• _About this task_
Copy out each line below containing "PBEsol".

• _Material to process_
************

Relaxed structures: MgHgZnTe3

Films of MgHgZnTe3 with (010) faces were cut to different thicknesses. Each has the bulk's composition, and bare surfaces. Indices refer to the conventional cell of the ordered crystal (Cm). The in-plane lattice was held at the bulk's, and all atoms relaxed.

MgHgZnTe3 (Cm), relaxed in HSE06:
{"group": "Cm", "cell": {"a": 14.971, "b": 4.516, "c": 6.398, "beta": 115.25}, "sites": [["Hg", "2a", 0.3304, 0, 0.8285], ["Mg", "2a", 0.0026, 0, 0.5045], ["Te", "2a", 0.007, 0.5, 0.7631], ["Te", "2a", 0.1646, 0, 0.3939], ["Te", "2a", 0.3289, 0.5, 0.0941], ["Zn", "2a", 0.1666, 0.5, 0.1659]]}

MgHgZnTe3 (Cm), relaxed in r2SCAN+D4:
{"group": "Cm", "cell": {"a": 14.888, "b": 4.487, "c": 6.37, "beta": 115.24}, "sites": [["Hg", "2a", 0.1702, 0.5, 0.173], ["Mg", "2a", 0.4972, 0.5, 0.4948], ["Te", "2a", 0.1714, 0, 0.9039], ["Te", "2a", 0.336, 0.5, 0.609], ["Te", "2a", 0.492, 0, 0.2354], ["Zn", "2a", 0.3333, 0, 0.834]]}

The (010) surface of MgHgZnTe3 (Cm), 4.5 Å film, relaxed in HSE06:
12
Lattice="13.5403 0.0015 0 -0.0062 6.3976 0 0 0 15.2372" pbc="T T F"
Te 4.422 1.27 6.237
Te 0.1 1.321 6.265
Te 9.016 1.489 6.284
Zn 2.254 0.23 7.264
Hg 11.291 0.221 7.288
Mg 6.763 0.272 7.295
Hg 4.518 3.419 7.949
Mg 13.53 3.472 7.942
Zn 9.021 3.43 7.973
Te 6.867 4.52 8.972
Te 11.189 4.469 9.001
Te 2.243 4.687 8.953

The (010) surface of MgHgZnTe3 (Cm), 4.5 Å film, relaxed in PBEsol:
12
Lattice="13.4236 0 0 -0.0068 6.3512 0 0 0 15.2372" pbc="T T F"
Te 4.367 1.256 6.227
Te 0.109 1.288 6.255
Te 8.946 1.488 6.279
Zn 2.235 0.228 7.278
Hg 11.196 0.218 7.303
Mg 6.701 0.284 7.327
Hg 4.481 3.394 7.934
Mg 13.409 3.46 7.91
Zn 8.943 3.404 7.959
Te 11.075 4.432 9.01
Te 6.818 4.464 8.982
Te 2.231 4.664 8.958

The (010) surface of MgHgZnTe3 (Cm), 4.5 Å film, relaxed in r2SCAN:
12
Lattice="13.5238 -0.0026 0 -0.0081 6.3967 0 0 0 15.2372" pbc="T T F"
Te 4.408 1.251 6.23
Te 0.111 1.313 6.266
Te 9.003 1.5 6.286
Zn 2.251 0.233 7.268
Hg 11.275 0.219 7.303
Mg 6.755 0.277 7.305
Hg 4.509 3.418 7.934
Mg 13.513 3.474 7.932
Zn 9.009 3.43 7.969
Te 11.166 4.448 9.007
Te 6.869 4.51 8.971
Te 2.237 4.699 8.951

The (010) surface of MgHgZnTe3 (Cm), 4.5 Å film, relaxed in r2SCAN+D4:
12
Lattice="13.4669 -0.0037 0 -0.0086 6.3703 0 0 0 15.2372" pbc="T T F"
Te 4.391 1.244 6.211
Te 0.107 1.31 6.259
Te 8.968 1.498 6.278
Zn 2.242 0.231 7.263
Hg 11.226 0.211 7.312
Mg 6.727 0.275 7.302
Hg 4.488 3.398 7.926
Mg 13.456 3.458 7.935
Zn 8.971 3.414 7.974
Te 11.12 4.428 9.027
Te 6.836 4.493 8.979
Te 2.23 4.685 8.959

The (010) surface of MgHgZnTe3 (Cm), 6.7 Å film, relaxed in HSE06:
18
Lattice="13.5403 0.0015 0 -0.0062 6.3976 0 0 0 17.4743" pbc="T T F"
Te 4.412 1.503 6.241
Te 0.13 1.562 6.308
Te 8.986 1.704 6.383
Mg 6.747 0.213 6.892
Zn 2.255 0.254 6.995
Hg 11.306 0.299 6.965
Hg 4.52 2.802 8.737
Mg 0.037 2.988 8.737
Zn 8.989 2.95 8.737
Te 11.206 4.513 8.737
Te 6.818 4.57 8.737
Te 2.277 4.705 8.737
Zn 2.255 0.254 10.479
Hg 11.306 0.299 10.509
Mg 6.747 0.213 10.583
Te 8.986 1.704 11.091
Te 4.412 1.503 11.233
Te 0.13 1.562 11.166

The (010) surface of MgHgZnTe3 (Cm), 6.7 Å film, relaxed in PBEsol:
18
Lattice="13.4236 0 0 -0.0068 6.3512 0 0 0 17.4743" pbc="T T F"
Te 4.35 1.508 6.24
Te 0.14 1.537 6.307
Te 8.92 1.719 6.397
Mg 6.682 0.229 6.924
Zn 2.239 0.262 7.045
Hg 11.212 0.302 7.021
Hg 4.482 2.758 8.737
Mg 0.043 2.938 8.737
Zn 8.902 2.911 8.737
Te 6.761 4.51 8.737
Te 11.093 4.451 8.737
Te 2.273 4.662 8.737
Zn 2.239 0.262 10.429
Mg 6.682 0.229 10.55
Hg 11.212 0.302 10.454
Te 8.92 1.719 11.077
Te 0.14 1.537 11.167
Te 4.35 1.508 11.234

The (010) surface of MgHgZnTe3 (Cm), 6.7 Å film, relaxed in r2SCAN:
18
Lattice="13.5238 -0.0026 0 -0.0081 6.3967 0 0 0 17.4743" pbc="T T F"
Te 4.396 1.495 6.224
Te 0.143 1.56 6.313
Te 8.97 1.713 6.39
Mg 6.735 0.209 6.893
Zn 2.254 0.268 7.021
Hg 11.294 0.307 6.998
Hg 4.516 2.76 8.737
Zn 8.964 2.941 8.737
Mg 0.047 2.996 8.737
Te 11.18 4.483 8.737
Te 6.81 4.564 8.737
Te 2.285 4.716 8.737
Zn 2.254 0.268 10.454
Hg 11.294 0.307 10.476
Mg 6.735 0.209 10.581
Te 8.97 1.713 11.085
Te 0.143 1.56 11.162
Te 4.396 1.495 11.251

The (010) surface of MgHgZnTe3 (Cm), 6.7 Å film, relaxed in r2SCAN+D4:
18
Lattice="13.4669 -0.0037 0 -0.0086 6.3703 0 0 0 17.4743" pbc="T T F"
Te 4.379 1.495 6.218
Te 0.142 1.561 6.31
Te 8.932 1.712 6.386
Mg 6.707 0.205 6.889
Zn 2.244 0.266 7.019
Hg 11.246 0.3 7.001
Hg 4.498 2.737 8.737
Zn 8.921 2.923 8.737
Mg 0.05 2.98 8.737
Te 6.778 4.546 8.737
Te 11.132 4.459 8.737
Te 2.279 4.696 8.737
Zn 2.244 0.266 10.455
Hg 11.246 0.3 10.473
Mg 6.707 0.205 10.585
Te 8.932 1.712 11.088
Te 0.142 1.561 11.164
Te 4.379 1.495 11.256

The (010) surface of MgHgZnTe3 (Cm), 8.9 Å film, relaxed in HSE06:
24
Lattice="13.5403 0.0015 0 -0.0062 6.3976 0 0 0 19.7115" pbc="T T F"
Te 0.13 1.512 6.212
Te 4.405 1.471 6.204
Te 8.999 1.717 6.334
Hg 11.303 0.338 7.043
Zn 2.251 0.296 7.088
Mg 6.75 0.337 7.08
Mg 0.023 3.035 8.524
Hg 4.486 3.04 8.51
Zn 9.025 3.072 8.583
Te 6.847 4.633 8.839
Te 11.227 4.576 8.797
Te 2.228 4.77 8.846
Te 0.08 1.433 10.873
Te 4.46 1.377 10.914
Te 9.001 1.572 10.866
Zn 2.252 6.27 11.129
Mg 6.79 6.235 11.187
Hg 11.253 6.24 11.202
Zn 9.018 3.495 12.624
Mg 13.517 3.536 12.631
Hg 4.53 3.536 12.669
Te 2.225 4.915 13.378
Te 6.897 4.712 13.5
Te 11.172 4.671 13.508

The (010) surface of MgHgZnTe3 (Cm), 8.9 Å film, relaxed in PBEsol:
24
Lattice="13.4236 0 0 -0.0068 6.3512 0 0 0 19.7115" pbc="T T F"
Te 0.139 1.464 6.201
Te 4.345 1.475 6.217
Te 8.93 1.728 6.364
Zn 2.236 0.303 7.136
Hg 11.205 0.338 7.1
Mg 6.679 0.384 7.177
Mg 0.029 2.988 8.502
Hg 4.443 3.016 8.527
Zn 8.948 3.043 8.599
Te 11.125 4.524 8.822
Te 6.797 4.577 8.868
Te 2.21 4.74 8.866
Te 0.088 1.401 10.843
Te 8.926 1.565 10.846
Te 4.416 1.349 10.89
Zn 2.233 6.219 11.112
Mg 6.738 6.164 11.209
Hg 11.152 6.191 11.184
Mg 13.388 3.559 12.534
Hg 4.49 3.514 12.611
Zn 8.944 3.479 12.576
Te 2.215 4.904 13.348
Te 6.847 4.64 13.511
Te 11.053 4.65 13.495

The (010) surface of MgHgZnTe3 (Cm), 8.9 Å film, relaxed in r2SCAN:
24
Lattice="13.5238 -0.0026 0 -0.0081 6.3967 0 0 0 19.7115" pbc="T T F"
Te 0.144 1.503 6.212
Te 4.39 1.46 6.192
Te 8.982 1.732 6.348
Zn 2.252 0.306 7.103
Mg 6.737 0.342 7.094
Hg 11.289 0.35 7.073
Mg 0.029 3.031 8.522
Hg 4.477 3.024 8.513
Zn 9.007 3.065 8.596
Te 6.845 4.628 8.842
Te 11.206 4.552 8.797
Te 2.224 4.78 8.843
Te 0.088 1.43 10.869
Te 4.448 1.355 10.914
Te 8.99 1.58 10.868
Zn 2.241 6.265 11.115
Mg 6.787 6.228 11.189
Hg 11.235 6.221 11.199
Hg 4.523 3.549 12.638
Zn 9.01 3.503 12.608
Mg 13.495 3.539 12.618
Te 2.216 4.932 13.363
Te 6.902 4.7 13.5
Te 11.148 4.657 13.519

The (010) surface of MgHgZnTe3 (Cm), 8.9 Å film, relaxed in r2SCAN+D4:
24
Lattice="13.4669 -0.0037 0 -0.0086 6.3703 0 0 0 19.7115" pbc="T T F"
Te 0.142 1.499 6.21
Te 4.372 1.457 6.189
Te 8.946 1.731 6.345
Zn 2.243 0.304 7.11
Mg 6.71 0.341 7.097
Hg 11.24 0.343 7.086
Mg 0.03 3.015 8.519
Hg 4.459 3.009 8.511
Zn 8.966 3.05 8.596
Te 11.16 4.53 8.808
Te 6.816 4.611 8.849
Te 2.213 4.758 8.85
Te 4.431 1.346 10.904
Te 0.087 1.427 10.862
Te 8.951 1.571 10.862
Zn 2.228 6.237 11.116
Mg 6.759 6.198 11.193
Hg 11.188 6.193 11.2
Hg 4.502 3.53 12.626
Zn 8.972 3.487 12.601
Mg 13.439 3.525 12.614
Te 2.208 4.918 13.366
Te 11.101 4.64 13.523
Te 6.871 4.682 13.502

************

• _Answer box_
The (010) surface of MgHgZnTe3 (Cm), 4.5 Å film, relaxed in PBEsol:
The (010) surface of MgHgZnTe3 (Cm), 6.7 Å film, relaxed in PBEsol:
The (010) surface of MgHgZnTe3 (Cm), 8.9 Å film, relaxed in PBEsol:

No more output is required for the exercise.